There’s a quiet collision brewing in DeSoto County, one that pits industrial progress against rural life—and an 87-year-old homeowner named Forest Reynolds is standing in the middle of it.
The company Ozer Properties LLC wants to rezone 42.286 acres on S.W. Wood Street from agricultural (A10) to industrial heavy (IH). That means replacing pastureland with industrial buildings for Universal Hardscape, a paver manufacturer. Sounds straightforward on paper. But for Reynolds and her financial advisor Tim Turner, it’s the difference between keeping their 84-acre cattle farm intact or watching industrial operations move in right next door.
Here’s where it gets real: Reynolds and Turner aren’t worried about abstract concerns. They’re thinking about water. Their property sits downhill from the proposed industrial site, meaning when water flows off the new facility, it flows directly onto their land. The project team says raw materials like sand, stone, and gravel will be stored outside, while manufacturing happens indoors. But Turner isn’t reassured. “We don’t want [the project] with the chemicals coming down,” he said. “We have a water conservation on that farm.” It’s a legitimate environmental worry—one that the project team, despite weeks of back-and-forth with reporters, hasn’t fully addressed.
The original hearing was scheduled for April, then pushed to June 23. Now it’s been delayed again until September 22, 2026. The project’s attorneys say they want more time to consider community feedback, but that delay is telling in itself. It suggests the company knows it has a credibility problem. A community meeting on May 18 generated enough pushback that they’re reconsidering their approach.

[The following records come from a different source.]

# Values estimated by a neural network for materials that may not exist

* B20H18O [P-1]: ML-r2SCAN + SOC conduction-band spin splitting Δc 0.0 meV
* AsHF4 [P21/c]: ML-r2SCAN + SOC conduction-band spin splitting Δc 0.0 meV
* C14H16CuN2O6 [P21/c]: ML-r2SCAN + SOC conduction-band spin splitting Δc 0.0 meV
* CH2ClBr [Pna21]: ML-r2SCAN + SOC conduction-band spin splitting Δc 8.1 meV
* C10H20Br2InS4 [P2/c]: ML-r2SCAN + SOC conduction-band spin splitting Δc 0.0 meV
* Al4Cd2Hg2Sb4Se3 [Cm]: ML-r2SCAN + SOC conduction-band spin splitting Δc 0.4 meV
* Sr2CaTe3 [Cmc21]: ML-r2SCAN + SOC conduction-band spin splitting Δc 0.0 meV
* Ba2ScGaTe5 [Pnc2]: ML-r2SCAN + SOC conduction-band spin splitting Δc 11.8 meV
* CsNaWSb2 [Cmcm]: ML-r2SCAN + SOC conduction-band spin splitting Δc 0.0 meV
* Ge6B10O21 [P-1]: ML-r2SCAN + SOC conduction-band spin splitting Δc 0.0 meV
* Rb4Au2SbP [Amm2]: ML-r2SCAN + SOC conduction-band spin splitting Δc 5.3 meV
* C16H14ClNO [P21]: ML-r2SCAN + SOC conduction-band spin splitting Δc 0.0 meV
* CsMg4Sb3 [P4/mmm]: ML-r2SCAN + SOC conduction-band spin splitting Δc 0.0 meV
* K6ZnO4 [P63mc]: ML-r2SCAN + SOC conduction-band spin splitting Δc 0.0 meV
* barite-type potassium chlorate(VII): ML-r2SCAN + SOC conduction-band spin splitting Δc 0.0 meV
* LiTiO2(IO3) [P212121]: ML-r2SCAN + SOC conduction-band spin splitting Δc 1.6 meV
* Tl8Pt4Br3Cl4F9 [P21/c]: ML-r2SCAN + SOC conduction-band spin splitting Δc 0.0 meV
* K3Sr2As5C10 [P4/mmm]: ML-r2SCAN + SOC conduction-band spin splitting Δc 0.0 meV
* Ag4ThTe4 [I-42m]: ML-r2SCAN + SOC conduction-band spin splitting Δc 1.0 meV
* Na9Ca6Ta2NbS18 [C2]: ML-r2SCAN + SOC conduction-band spin splitting Δc 0.0 meV
* Na4Tl3Ag2Cl15 [P1]: ML-r2SCAN + SOC conduction-band spin splitting Δc 0.0 meV
* K2NaMg7SiP7 [Ibam]: ML-r2SCAN + SOC conduction-band spin splitting Δc 0.0 meV
* Ba4Ca2Au3N3 [Fmm2]: ML-r2SCAN + SOC conduction-band spin splitting Δc 12.0 meV
* CsNa2Li4B7O14 [P-1]: ML-r2SCAN + SOC conduction-band spin splitting Δc 0.0 meV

ML-r2SCAN+rVV10 with HSE06 band edges predicts that bismuth vanadate (010) [C2/c] on zinc telluride (100) [F4̄3m] has a conduction band offset (BiVO₄ relative to ZnTe) of -1.62 eV.
ML-r2SCAN shifted to the HSE06 gap predicts that cubic CuGaSb₄Se₈ [F4̄3m, No. 216] has a linear absorption coefficient (direct transitions, 589 nm) of 30.5 per μm.
ML-r2SCAN+U+rVV10 shifted to the HSE06 gap gives orthorhombic TiOF [Pmmn, No. 59] a birefringence in the long-wavelength limit of 0.204.
ML-r²SCAN predicts that monoclinic Cs₃RbIrO₄ [P2₁, No. 4] has a mdh* of 15.1 mₑ.
ML-r²SCAN gives orthorhombic ZrMn₃SnPt₁₄ [Ibam, No. 72] a daylight transmission at 10 nm thickness of 15.2 %.
ML-r²SCAN predicts that Ce4PuO10 [Pbam] has an electron effective mass along c of 15.2 mₑ.
ML-r²SCAN gives K2La3Cr4RuO20 [P21] an electron effective mass along c of 15.6 mₑ.
ML-r²SCAN gives monoclinic Mg₂Mn₂CoNi₃Ge₄ [P2/m, No. 10] an average volume per atom of 14.2 Å³ per atom.
ML-r2SCAN+rVV10 predicts that a cobalt(0001) coating on hafnium oxide (100) (polar orthorhombic hafnia type) (remark: this method failed a lab check) has an angle of contact of 116 degrees.
ML-r²SCAN gives trigonal KTlSeF₆ [P312, No. 149] a ρ of 4.12 g/cm^3.
ML-r²SCAN predicts that orthorhombic Mn₂Fe₁₀Co₅Sn₈IrPd₆ [Fddd, No. 70] has a spin polarization of the density of states at the Fermi level of -29 %.
ML-r²SCAN predicts that tetragonal Y₂MnO₄(BiO₄) [I4̄m2, No. 119] has a net spin moment of 0.000 μ_B/atom.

* (150) LaPd<sub>5</sub>Sn<sub>3</sub> surface in No. 63: ML-r2SCAN meta-GGA vacuum work function 4.00 eV
* NbSn3 in I4/mmm, (114) surface: ML-r2SCAN meta-GGA vacuum work function 4.26 eV
* (001) ordered Mg<sub>2</sub>Te<sub>0.5</sub>Se<sub>2.5</sub> surface in No. 87: ML-r2SCAN+rVV10 vacuum work function 4.66 eV
* (20-21) K<sub>3</sub>Sr<sub>6</sub>Ti<sub>12</sub>In<sub>2</sub>N<sub>6</sub>O<sub>11</sub> surface in No. 187: ML-r2SCAN+rVV10 vacuum work function 2.65 eV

crystal & space group & method & electronic density of states at the Fermi level N(EF) [per eV per atom] \\
\hline
YPtGa₂ & Amm2 & ML-r2SCAN & 0.325 \\
Ta₃Ti₅CoRuN₆ & Immm & ML-r2SCAN & 0.415 \\
UWSi & Pnma & ML-r2SCAN & 0.80 \\
Y₂MgAg₂O & Pmmm & ML-r2SCAN & 0.553 \\
Fe10PPd2Ru2Pt12 & Cmmm & ML-r2SCAN & 0.510 \\
YZr₁₈BeH₆ & Pcca & ML-r2SCAN & 0.80 \\
YUS3 & Pnma & ML-r2SCAN & 0.075 \\
Mn₂Co₂Ni₂InSb & P4̄m2 & ML-r2SCAN & 0.282 \\
Ti₄C₂S & Cmcm & ML-r2SCAN & 0.449 \\
Ba₃Sr₄In & P4/mmm & ML-r2SCAN & 0.646 \\
CuAu₄Si & P1̄ & ML-r2SCAN & 0.261 \\
Ag₃Ni₂PtO₆ & C2/m & ML-r2SCAN+U & 0.450 \\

compound, space group, system, theory, remark, charge-state transition level (0/+) referenced to the VBM [eV]
BaBi2O4, C2/c, Pb atom occupying a Bi lattice site, ML-HSE06, further charges may be stable, 0.93
Ca2O7SbV, I4cm, vanadium antisite on the Ca site, ML-HSE06, further charges may be stable, 2.75
Ag2InGaTe4, I-4, Sn on In's site, ML-HSE06, further charges may be stable, 0.89
HPaTe2, R3m, Pa antisite on the Te site, ML-DD-RSH-CAM, further charges may be stable, 0.99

A (001) slab of monoclinic Mg4BaO5 (C2/m) (from the bulk band edges) was studied in ML-r2SCAN+U, where its IP equals 3.07 eV.
The (001) surface of LaSe2 (P21/c) was studied in ML-RPBE, where its DFT (RPBE) adsorption energy for H* equals 0.80 eV.
single-layer SnS2 on a ZrC(100) electrode was studied in ML-r2SCAN+rVV10, where its work of adhesion W_adh for rigid separation equals 0.92 J/m².
A (01-12) slab of rhombohedral Cr8Ti9SnB36 (R-3m) was studied in ML-r2SCAN, where its E_surf equals 2.77 J/m².
Within ML-r2SCAN with HSE06 band edges, a TaRu contact on Ge(111) (remark: this method failed a lab check) is found to have an electron Schottky barrier of 0.61 eV.
hexagonal trinickel tellurate (P-62m) was studied in ML-r2SCAN+U and PBEsol+U, where its static dielectric constant κ equals 10.9.
A pair of As_Zr and Zr_As antisite defects in tetragonal zirconium monoarsenide (I4_1md) (charge: 0) was studied in ML-r2SCAN, where its swap energy ΔE_swap for two nearby atoms equals 7.17 eV.
Within ML-r2SCAN, PdF2-type zinc(II) fluoride is found to have an average LTC at 300 K excluding isotope scattering, from r2SCAN Boltzmann transport calculations of 4.6 W/m-K.
Within ML-r2SCAN+rVV10, tetragonal Cd4As2Te3 (I4_1/amd) is found to have an estimated electronic band gap of 0.33 eV.
tetragonal LaGa2Ni2 (I4/mmm) was studied in ML-r2SCAN, where its B_0 equals 103 GPa.
glassy Ge0.53In0.41Ga0.06O1.77 was studied in ML-r2SCAN+rVV10 (remark: a learned potential made the glass), where its dens. equals 5.46 g/cm³.
Within ML-r2SCAN, tetragonal GdAl2 (I4_1/amd) is found to have an estimated electronic band gap of 0.00 eV.
Ta(110) in contact with Ta2O5(111) (B-type pentoxide type) was studied in ML-r2SCAN+rVV10 (remark: this method failed a lab check), where its W_sep equals 2.36 J/m².
Within an ML model of a dielectric-dependent hybrid + spin-orbit coupling, the interface of β-Ga2O3 with β-Al0.25In0.5Ga1.25O3 (substrate: β-Ga2O3(001)) (remark: this method failed a lab check) is found to have an electron barrier from β-Ga2O3 into β-Al0.25In0.5Ga1.25O3 of -0.20 eV.
the PbSe(110) [Fm-3m]/ZnS(110) [F-43m] heterojunction, coincidence cell 2 was studied in ML-r2SCAN+rVV10 with HSE06 band edges, where its hole barrier from PbSe into ZnS equals 1.31 eV.
Within ML-r2SCAN, CaCdGe6Te9Se2 (Pmc21) is found to have an average electron effective mass of 0.42 m0.
Within ML-r2SCAN, a (100) slab of tetragonal Ni11Ge2Te4 (P4mm) is found to have an OOH adsorption energy (r2SCAN) of 3.49 eV.
H at an interstitial site (H_i) in monoclinic molybdic anhydride (P2_1/m) was studied in ML-r2SCAN+rVV10 with HSE06 band edges (remark: further charges may be stable), where its transition level ε(0/+) measured from the VBM equals 2.45 eV.
Within ML-HSE06, Tb6HgSe4 (C2/m) (remark: 4f levels left out) is found to have an estimated electronic band gap of 0.00 eV.
YGa2O6 (P-31m) was studied in ML-r2SCAN, where its B_0 equals 160 GPa.
monoclinic K2MgSnTe4 (C2) was studied in ML-r2SCAN, where its r2SCAN electronic dielectric constant equals 5.66.
bilayer Ni3Si4O10(OH)2 was studied in ML-r2SCAN+rVV10 (remark: this method failed a lab check), where its work of separation W_sep equals 0.290 J/m².
Within ML-r2SCAN, orthorhombic Nd2SiS4Se (Pbcm) (remark: without LO-TO splitting) is found to have a top zone-centre optical mode of 547 cm-1.
Within ML-r2SCAN, monoclinic Zr6NbRh2 (C2/m) is found to have an estimated electronic band gap of 0.00 eV.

Q: What does ML-HSE06 on a learned potential's paths give for migration of the Be interstitial in CaBe$_{7}$Ga$_{8}$Si$_{8}$N$_{24}$ (P$\bar{1}$) (ion charge: 2, path: the easiest)?
A: The E$_{mig}$ is 1.14 eV.

Task: estimate the ML-r2SCAN+rVV10 with HSE06 band edges result for Fm-3m SrCl2(111) on P3121 GaPO4(10-10), fit 2.
Answer: barrier height for holes going from the film to the substrate 2.41 eV

Q: What does ML-r²SCAN give for Na$_{4}$Li$_{2}$Ti$_{3}$Si$_{9}$O$_{27}$ (P$\bar{1}$) (at 300 K)?
A: The monoisotopic lattice thermal conductivity is 1.85 W/m·K.

Q: What does ML-r2SCANh give for ZnInNS (Pmn2$_{1}$) (remark: without LO-TO splitting)?
A: The highest phonon wavenumber at q = 0 (without LO–TO splitting) is 550 1/cm.

Q: What does ML-HSE06 + SOC give for the interface of In$_{0.1875}$Al$_{0.0625}$Ga$_{0.75}$As with Mg$_{0.375}$Zn$_{0.625}$Se, pseudomorphic on GaAs(110) (remark: this method failed a lab check)?
A: The barrier height for electrons going from the first layer to the second layer is 0.25 eV.

Task: estimate the ML-r2SCAN+rVV10 result for hexagonal boron nitride (0001)/rhombohedral thallium(I) oxide (0001) (remark: this method failed a lab check).
Answer: ideal work of separation 0.31 J/m²

Task: estimate the ML-r²SCAN result for Ta$_{3}$NbGa$_{2}$C$_{2}$ (P3m1).
Answer: resistivity ρ at 300 K 21.8 μΩ·cm

Q: What does ML-r²SCAN give for Zr and Ni on each other's sites in Sr$_{3}$Ni$_{4}$Zr$_{4}$ (Immm) (charge: 0)?
A: The energy cost of swapping two nearby atoms is 1.72 eV.

Q: What does ML-HSE06 give for B$_{2}$S$_{3}$ (R$\bar{3}$)?
A: The predicted bandgap energy is 2.99 eV.

Q: What does ML-r2SCAN with HSE06's shift give for a-(Ta$_{2}$O$_{5}$)$_{0.893}$(P$_{2}$O$_{5}$)$_{0.049}$(GeO$_{2}$)$_{0.058}$ (remark: a learned potential made the glass; this method failed a lab check)?
A: The predicted Tauc gap is 4.69 eV.

Q: What does ML-GGA-PBEsol give for the (101) face of CuSi$_{2}$B (P4$_{2}$/nmc)?
A: The surface formation energy is 1.38 J/m².

Task: estimate the ML-r²SCAN result for the (111) face of Ca$_{6}$Mg$_{5}$Zn (Cmmm).
Answer: surface formation energy 0.68 J/m²

Q: What does ML-DD-RSH-CAM give for a Ni interstitial (Ni$_\text{i}$) in NiCr$_{2}$S$_{4}$ (C2/m) (remark: further charges may be stable)?
A: The trap level E$_{t}$ − E$_{v}$ (0/+1) is 1.38 eV.

Task: estimate the ML-r2SCAN+rVV10 with HSE06 band edges result for aluminum(111)/scheelite-type YLF(112).
Answer: n-type Schottky barrier height 3.26 eV

Task: estimate the ML-r²SCAN result for a ScNi/Ga$_{2}$AsSb(110) stack.
Answer: γ$_{int}$ -0.48 J/m²

Task: estimate the ML-DD-RSH-CAM result for a vanadium monovacancy (v$_\text{V}$) in LiNbVCuSe$_{2}$S$_{2}$ (Pmma) (remark: further charges may be stable).
Answer: trap level E$_{t}$ − E$_{v}$ (−1/0) 0.34 eV

Q: What does ML-HSE06 + SOC give for the interface of Ga$_{0.25}$In$_{0.75}$As with Ga$_{0.3125}$Al$_{0.6875}$Sb, pseudomorphic on GaAs$_{0.0625}$P$_{0.9375}$(001) (remark: this method failed a lab check)?
A: The barrier height for holes going from the first layer to the second layer is -0.60 eV.

Q: What does ML-r²SCAN give for a dilute Sc solute in bct In?
A: The impurity solution energy relative to its pure element is -0.90 eV.

Task: estimate the ML-r²SCAN result for a neutral Li vacancy in K5Li2Te2 (P4/nmm) (Li-rich).
Answer: formation energy E$_{f}$ 0.48 eV

Q: What does ML-r2SCAN+rVV10 give for ZnInAsSe (R3m)?
A: The K$_{0}$ is 61 GPa.

Q: What does ML-r²SCAN give for the (110) face of ZnCO$_{3}$·5H$_{2}$O (P1) (from the bulk band edges)?
A: The IP is 6.73 eV.

Q: What does ML-r²SCAN give for AgBiZrS$_{4}$ (Imma)?
A: The electron band mass is 0.51 m₀.

Task: estimate the ML-r2SCAN+U and HSE06 result for CrTiNbO6 (P42nm).
Answer: ε$_{s}$ 50.6

Q: What does ML-r2SCAN+rVV10 give for RbAuPuS$_{3}$ (Cmcm)?
A: The electron band mass is 8.5 m₀.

What’s really at stake here isn’t just one farm. Reynolds spoke to the heart of it: “We’re about to lose what makes DeSoto so special.” Rural Florida thrives on agriculture, open space, and the quality of life that comes with it. Industrial zoning isn’t inherently bad, but the location matters. When you’re rezoning agricultural land sandwiched between active farms in a rural county, you’re making a choice about what that area becomes. And once you flip that switch from farmland to industrial, you can’t flip it back.